Mistakes and Outright Lies
The Clinton-Gore propaganda team.
By Andrew Ping, Staff Writer

     BERKELEY - I would be willing to believe that President Clinton intended to keep all of his Campaign promises, made almost eight years ago. Most have long since been broken, of course, but I understand that the realities of office can have a sobering effect on a newly elected official. Since then, he's lied about everything from spending (didn't he say every penny of budget surplus was going to shore up social security?) to his sex life.
     Unfortunately, Presidential candidate Al Gore has learned a lot from his mentor. It is fortunate for the public, however, that he's much more inept at it than Mr. Clinton was.
     Take for example, his claim to have created the Internet. It's now been widely publicized that the Alphanet was created by the Pentagon in 1969, years before Gore had anything to do with Congress. Al Gore certainly did not invent the HTML formatting standard, which has given rise to the popularity and easy access to the Internet, now known by most people as "the Web." Next, he claimed to have grown up on a farm doing chores in the hot sun and learning responsibility. If that were true, he probably would not lie so blatantly. Though his family does own a farm, Gore himself evidently grew up in a hotel suite in Washington.
      The point of these glaring examples is that Gore has learned something terrible from Mr. Clinton. Somehow, Al Gore has picked up the idea that the American people are easy to lie to, and that any buffoon can make us believe whatever he likes. Maybe that's true, but the buffoon must be good at it, as demonstrated by President Clinton, who has proved more slippery than the proverbial greased pig.

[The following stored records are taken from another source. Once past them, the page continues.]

DFT results

Q: What does optB88-vdW//rev-vdW-DF2 give for SiHI* on Si-terminated Mo3Si(110) (remark: the same calculation in rev-vdW-DF2 missed its lab check)?
A: The formation energy (against SiH4(g), HI(g) and H2(g)) is -1.87 eV.

Task: estimate the optB88-vdW//rev-vdW-DF2 result for the reaction Al(CH3CH(CH2)CH3)(acac)* → Al(CH3CH(CH2)CH3)* + acac* on Al-terminated RuAl(100) (acac: acetylacetonate) (remark: this method puts whole depositions too far uphill).
Answer: reaction energy (each species adsorbed separately) 2.09 eV

Task: estimate the r2SCAN result for an In atom (neighbours O at 2.09, 2.14, 2.24, 2.25, 2.37 and 2.39 Å; nearest metal Ga at 3.14 Å; 4.68 Å from the defect) at an O vacancy (charge +1; the missing O was bonded to 1 In, 2 Ga and 1 Zn; nearest metals Ga at 1.8 Å, In at 2.3 Å, Zn at 2.7 Å, Ga at 2.8 Å and Zn at 3.2 Å) in In-Ga-Zn oxide (amorphous, 1:4:1 metal atomic ratio) (remark: not checked against measurements; a learned potential made the glass; this method's Ga and In couplings were 30 to 70% too small in two measured radicals; the isotropic part lacks core polarization; this form is never the stable one in HSE06).
Answer: isotropic ¹¹⁵In hyperfine coupling 94.6 MHz, principal ¹¹⁵In hyperfine value (smallest in size) 93.8 MHz, principal ¹¹⁵In hyperfine value (middle in size) 94.0 MHz and principal ¹¹⁵In hyperfine value (largest in size) 95.9 MHz

Q: What does detailed balance with unit sticking on rev-vdW-DF2 give for HCl adsorbed on Si/Ti-terminated Ti5Si3(0001) (remark: this method missed its lab check on binding energies; the program warned about an electronic state)?
A: The log10 of the desorption rate constant in s⁻¹ (200 °C) is 9.7, the log10 of the desorption rate constant in s⁻¹ (300 °C) is 10.5 and the log10 of the desorption rate constant in s⁻¹ (400 °C) is 11.0.

Task: estimate the ωB97M-V//ωB97X-D3(BJ) result for gaseous Mo(MeCp)(NO) (name: (methylcyclopentadienyl)(nitrosyl)molybdenum) (remark: not checked against measurements; a ground state's spin is unsure).
Answer: vertical electron affinity 0.99 eV and adiabatic electron affinity 1.26 eV

Task: estimate the harmonic transition-state theory on RPBE//rev-vdW-DF2 result for the reaction H2O* + O* → 2 OH* on Al-terminated θ-CuAl2(001).
Answer: log10 of the forward rate constant in s⁻¹ (200 °C, per site at unit coverages) 11.9, log10 of the forward rate constant in s⁻¹ (300 °C, per site at unit coverages) 12.0, log10 of the forward rate constant in s⁻¹ (400 °C, per site at unit coverages) 12.1 and log10 of the backward rate constant in s⁻¹ (300 °C, per site at unit coverages) 10.7

Task: estimate the transition-state theory on HSE06-D3(BJ)//r2SCAN+rVV10 result for the reaction O-H* + Ru(cymene)(chd) → O-Ru(chd)(cymene·H)* (Ru(cymene)(chd) = (1,3-cyclohexadiene)(p-cymene)ruthenium) on amorphous Al2O3 film surface with an areal OH density of 7.2/nm² (cell footprint 1.11 nm², gas pressure set to 10 Pa) (remark: r2SCAN+rVV10 missed its lab check on sticking probabilities; a lower path may exist; an approximate top, which may be no true saddle; crowded by its periodic images; includes a surface proton's move; one patch of a glass that a learned potential made; the slab has a lower form).
Answer: log10 of the rate constant of the reaction from the adsorbed state in s⁻¹ (250 °C) -9.8

Task: estimate the HSE06 + Boltzmann transport with a constant mean free path result for LaPdSn2 (Cmcm) (structure optimized with r2SCAN, axes chosen so that b > c > a) (remark: the same calculation in r2SCAN missed its lab check; so anisotropic that a polycrystal's value can lie far from the mean).
Answer: apparent carrier density from the size of the mean Hall coefficient at 295 K 1.88 ×10²² cm⁻³ and Hall mobility at 295 K per nm of mean free path 1.73 cm²/(V s)

Q: What does optB88-vdW//rev-vdW-DF2 give for the decomposition of adsorbed MoF6 to adsorbed MoF5 and adsorbed F on silicon-terminated tetragonal MoSi2(112) with 9.7 preadsorbed fluorine atoms per square nanometer (1.24 nm² of surface per periodic cell) (remark: this method puts whole depositions too far uphill; the surface itself rearranges; the layer rearranges into a higher form than its reference, and a lower one may exist; an adsorbed state may be short-lived; it may split as it lands; may include a further rebuilding of the surface)?
A: The reaction energy (each species adsorbed separately) is 0.07 eV.

Task: estimate the optB88-vdW//rev-vdW-DF2 result for TaH(CH3)3Cl* on Al-terminated Al3Ta(110) (remark: the same calculation in rev-vdW-DF2 missed its lab check).
Answer: formation energy (against Ta(s), CH4(g), HCl(g) and H2(g)) -0.17 eV

Task: estimate the r2SCAN result for wurtzite AlN co-doped with Ca (25% of cation sites) and Si (25% of cation sites) (unstressed, disorder represented by a single Al24Ca12Si12N48 quasirandom cell) (remark: the same calculation in r2SCAN+rVV10 missed its lab check).
Answer: optical permittivity perpendicular to c 4.59 and optical permittivity along c 4.64

Q: What does rev-vdW-DF2//r2SCAN+rVV10 give for the reaction AlMe3 → C3H8Al* + H* (by C-H scission; AlMe3 = trimethylaluminium) at a full inhibitor layer of aniline (bound by aniline → C6H6N* + ½ H2; 1.9 per nm²) on bare Ru(0001) (1.57 nm² cell) (remark: not checked against measurements; an unconfirmed saddle; other bonds change too)?
A: The transition-state energy (relative to the separated reactants) is -0.96 eV, the activation barrier (from the adsorbed state) is 0.35 eV and the shift of the transition-state energy by the inhibitor (inhibited less uninhibited surface, each at its best site) is 0.33 eV.

Q: What does PBEsol on r2SCAN+rVV10 geometries give for a t-HfO2 (112) slab in vacuum (P42/nmc, 8 cation layers) (4 adsorbed H2O per face per 36 Å² surface unit cell, indices based on a 3.6 × 3.6 × 5.2 Å unit cell) (remark: not checked against measurements)?
A: The energy of the crystal that it was cut from relative to the bulk monoclinic (P21/c) phase is 134.8 meV per cation.

Q: What does r2SCAN give for an In atom (with a share of the trapped electrons; neighbours O at 2.07, 2.20, 2.33 and 2.39 Å; nearest metal In at 2.76 Å; 3.21 Å from the defect) at interstitial H (charge -1; as a hydroxyl; nearest metals In at 2.5 Å, In at 2.5 Å, In at 2.8 Å, Zn at 2.8 Å and In at 3.0 Å) in amorphous InGaZnO4 (cooled at 270 K/ps) (remark: such values missed their lab check, which had only other elements; a learned potential made the glass; metals trap two of the electrons, and in HSE06 such forms are almost never as stable as charge +1)?
A: The quadrupole coupling C_Q of ¹¹⁵In is -273 MHz and the field-gradient asymmetry η is 0.51.

Q: What does rev-vdW-DF2 give for TiCl3 adsorbed on TiN(100) exposing both N and Ti atoms (remark: this method missed its lab check)?
A: The adsorption energy (negative if bound) is -3.32 eV and the formation energy (against Ti(s), HCl(g) and H2(g)) is -6.00 eV.

Q: What does LAK + Landauer transport give for the Σ11 (110) twist grain boundary in bcc Mo (remark: the same calculation in r2SCAN missed its lab check)?
A: The specific resistance is 1.09 fΩ m², the mean electron reflection probability is 54.8 % and the Landauer conductance per area is 0.5029 ×10¹⁵ S/m².

Task: estimate the r2SCAN result for an O atom (neighbours Ga at 1.82 Å (which has 3 O), Ga at 1.90 Å (6 O), In at 2.16 Å (6 O); 3.12 Å from the defect) at an O vacancy (charge +1; the missing O was bonded to 2 In and 2 Ga; nearest metals Ga at 1.7 Å, In at 2.0 Å, In at 2.4 Å, Ga at 2.5 Å and Ga at 3.4 Å) in amorphous In-Ga oxide (In:Ga = 1:2) (remark: not checked against measurements; a learned potential made the glass; this form is never the stable one in HSE06).
Answer: isotropic ¹⁷O hyperfine coupling -26.2 MHz, principal ¹⁷O hyperfine value (smallest in size) -16.8 MHz, principal ¹⁷O hyperfine value (middle in size) -17.2 MHz and principal ¹⁷O hyperfine value (largest in size) -44.6 MHz

Task: estimate the r2SCAN with spin–orbit coupling result for Rh5Si3 (Pbam) (structure optimized with r2SCAN, axes chosen so that b > a > c).
Answer: product ρλ of resistivity and mean free path (constant mean free path, along a) 17.4 ×10⁻¹⁶ Ω m², product ρλ of resistivity and mean free path (constant mean free path, along b) 31.5 ×10⁻¹⁶ Ω m², product ρλ of resistivity and mean free path (constant mean free path, along c) 17.0 ×10⁻¹⁶ Ω m² and product ρλ of resistivity and mean free path (constant mean free path, from the conductivity's mean over directions) 20.3 ×10⁻¹⁶ Ω m²

Q: What does ωB97M-V/SMD//B3LYP-D4 give for the aqueous cleavage of the Ge-Ge bond of Ge(GeH3)2(OH)-GeH3 (a cluster model of germanium) by water (3 further explicit waters, in pure water, direct path with no adduct) (remark: this method missed its lab check; rough, as its top isn't a saddle; ωB97M-V's barriers for Ge and SiGe are far above those from measured etch rates)?
A: The gas-phase electronic part of the Gibbs energy barrier at 25 °C is 153.2 kJ/mol, the continuum solvation part of the Gibbs energy barrier at 25 °C is -55.4 kJ/mol, the zero-point part of the Gibbs energy barrier at 25 °C is -0.8 kJ/mol, the thermal enthalpy part of the Gibbs energy barrier at 25 °C is -0.8 kJ/mol and the entropic (-TΔS) part of the Gibbs energy barrier at 25 °C is 46.3 kJ/mol.

Task: estimate the r2SCAN result for an O atom (bonded to 1 In, 1 Ga and 2 Zn; 2.41 Å from the defect) at an O vacancy holding one H (charge -1; as H on metal; the missing O was bonded to 2 In, 1 Ga and 1 Zn; nearest metals In at 2.0 Å, Zn at 2.0 Å, Ga at 2.5 Å, In at 2.6 Å and Zn at 3.1 Å) in amorphous In-Ga-Zn oxide (In:Ga:Zn = 1:3:6) (remark: such values missed their lab check; a learned potential made the glass; the structure isn't a minimum in HSE06; metals trap two of the electrons, and in HSE06 such forms are almost never as stable as charge +1; includes a lasting rearrangement of the glass).
Answer: quadrupole coupling C_Q of ¹⁷O -2.90 MHz and field-gradient asymmetry η 0.88

Task: estimate the PBE0-D3(BJ) result for the gas-phase reaction As(NiPr2)3 → AsH(NiPr2)2 + iPrN=CMe2 (remark: not checked against measurements).
Answer: activation enthalpy at 298 K (one step) 252.1 kJ/mol and activation entropy at 298 K and 1 bar (one step) 10 J/(mol K)

Q: What does harmonic transition-state theory on optB88-vdW//rev-vdW-DF2 give for the reaction cyclo[C(CHC)CCCHCH]* → CCHCHC(C)CHC* on Rh(211) (remark: the same calculation in rev-vdW-DF2 missed its lab check on barriers)?
A: The log10 of the forward rate constant in s⁻¹ (200 °C) is 7.9, the log10 of the forward rate constant in s⁻¹ (300 °C) is 8.8, the log10 of the forward rate constant in s⁻¹ (400 °C) is 9.5 and the log10 of the backward rate constant in s⁻¹ (300 °C) is 5.3.

Q: What does scalar-relativistic r2SCAN give for an isolated neutral Si–Ar atom pair (lowest electronic state located, positive if the negative end points away from Ar)?
A: The dipole moment (1.6 Å apart) is 4.47 D, the dipole moment (1.8 Å apart) is 3.98 D, the dipole moment (2 Å apart) is 3.34 D, the dipole moment (2.2 Å apart) is 2.68 D, the dipole moment (2.4 Å apart) is 2.06 D and the dipole moment (2.6 Å apart) is 1.51 D.

Task: estimate the ωB97M(2) with measured sublimation enthalpies and rev-vdW-DF2's formation energy of the solid result for the reaction TiCl4(g) + 3 SiH3N(CH3)2(g) → TiSi(s) + 3 HN(CH3)2(g) + 2 SiCl2(g) + 3 H2(g) (remark: the same calculation in ωB97M-V missed its lab check).
Answer: reaction enthalpy at 298 K 3.32 eV

Q: What does r2SCAN on r2SCAN+rVV10 geometries give for the reaction Si-H + HF → Si-F + H2 of one molecule with one Si-H bond in Si52N56H16 supercell representing Si-rich amorphous SiN:H with 13 at% H (mean from a sample of 3 typical bonds) (remark: the same calculation in r2SCAN+rVV10 missed its lab check on reaction energies; the glass is a bond-switching model)?
A: The reaction energy (from the free gas and the empty glass, with the by-product removed to the gas, negative if favourable) is -1.37 eV.

Q: What does CCSD(T)//ωB97X-D3(BJ) give for the gas-phase dissociative electron attachment e⁻ + CF3CH2I → CF3CH2 + I⁻ (parent molecule: 1,1,1-trifluoro-2-iodoethane) (remark: not checked against measurements)?
A: The thermochemical threshold energy at 0 K is -0.65 eV.

Q: What does HISS give for O-vacancy defect near the interface of an amorphous HfO2 film on amorphous In3GaZn2O8 (0.0 Å into the amorphous HfO2 from interface 2, total charge +1, reaction: H in the O vacancy → the vacancy + H on a nearby anion) (remark: one path at one site in one model; the products have a lower arrangement; not checked against measurements)?
A: The reverse barrier is 0.16 eV.

Task: estimate the LAK ΔSCF on r2SCAN geometries result for an O atom (of a hydroxyl; neighbours Ga at 2.12 Å (which has 5 O), In at 2.23 Å (5 O), In at 2.25 Å (5 O); H at 0.989 Å; 0.99 Å from the defect) at interstitial H (charge +1; as a hydroxyl; nearest metals In at 2.4 Å, Ga at 2.6 Å, In at 2.7 Å, In at 2.9 Å and Ga at 3.2 Å) in indium gallium oxide (amorphous, 3 In per 1 Ga) (remark: a learned potential made the glass; without the cell's charged background, about 0.2 eV higher per unit of positive charge).
Answer: core-level O 1s binding-energy shift (relative to its element's mean in the defect-free film) 2.36 eV

Task: estimate the PBE0-D3(BJ) result for the gas-phase reaction BiMe2(OtBu) → BiMe2 + OtBu (remark: not checked against measurements).
Answer: bond dissociation enthalpy at 298 K 244.9 kJ/mol and reaction entropy at 298 K and 1 bar 176 J/(mol K)

Q: What does PBEsol on r2SCAN+rVV10 geometries give for a (001)-oriented ferroelectric BaTiO3 film (P4mm) sandwiched between short-circuited cobalt-terminated CoAl(001) electrodes (16 cation planes thick, ending in TiO2 below and BaO above, CsCl-type CoAl strained to fit the film, abrupt single-domain model, polarized toward the top interface) (remark: not checked against measurements; carriers spilled into the film in r2SCAN+rVV10, so barriers and fields reflect a pinned band edge, not the interface)?
A: The out-of-plane electric field in the film (negative if it opposes the polarization) is -2.0 MV/cm.

Task: estimate the ωB97M(2)//PBE0-D3(BJ) result for the gas-phase reaction BaCp2 → BaCp + Cp (remark: not checked against measurements).
Answer: bond dissociation enthalpy at 298 K 375.0 kJ/mol

Task: estimate the r2SCAN result for an O atom (bonded to 2 In and 2 Zn; 3.05 Å from the defect) at an O vacancy holding one H (charge +1; as H on metal; the missing O was bonded to 1 In, 1 Ga and 1 Zn; nearest metals Zn at 1.8 Å, Ga at 2.0 Å, In at 2.7 Å, Zn at 3.3 Å and Zn at 3.4 Å) in amorphous In-Ga-Zn oxide (In:Ga:Zn = 5:1:6) (remark: such values missed their lab check; a learned potential made the glass).
Answer: quadrupole coupling C_Q of ¹⁷O 2.57 MHz and field-gradient asymmetry η 0.42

     Now I'm trying to decide who is less intelligent: Mr. Gore or the American Public. So far, I'm convinced that the American Public has the edge. If you'd like more of an edge, visit the site: http://www.realchange.org/gore.htm which details shady activities of our Vice President, and provides sources for that information.
     Personally, I'm sick of the lies, and I hope other citizens are, too. We can do a lot better than Al Gore in 2000, and that should be as blatantly obvious as his lies for both Republicans and Democrats. Honesty in office, and respect for the American Public should be issues that unite us all.
      [Editor's Note: Andrew Ping is a Staff Writer for the Daily Republican Newspaper Co. and is a Senior enrolled ay U.C. Berkeley and will be graduating in June.]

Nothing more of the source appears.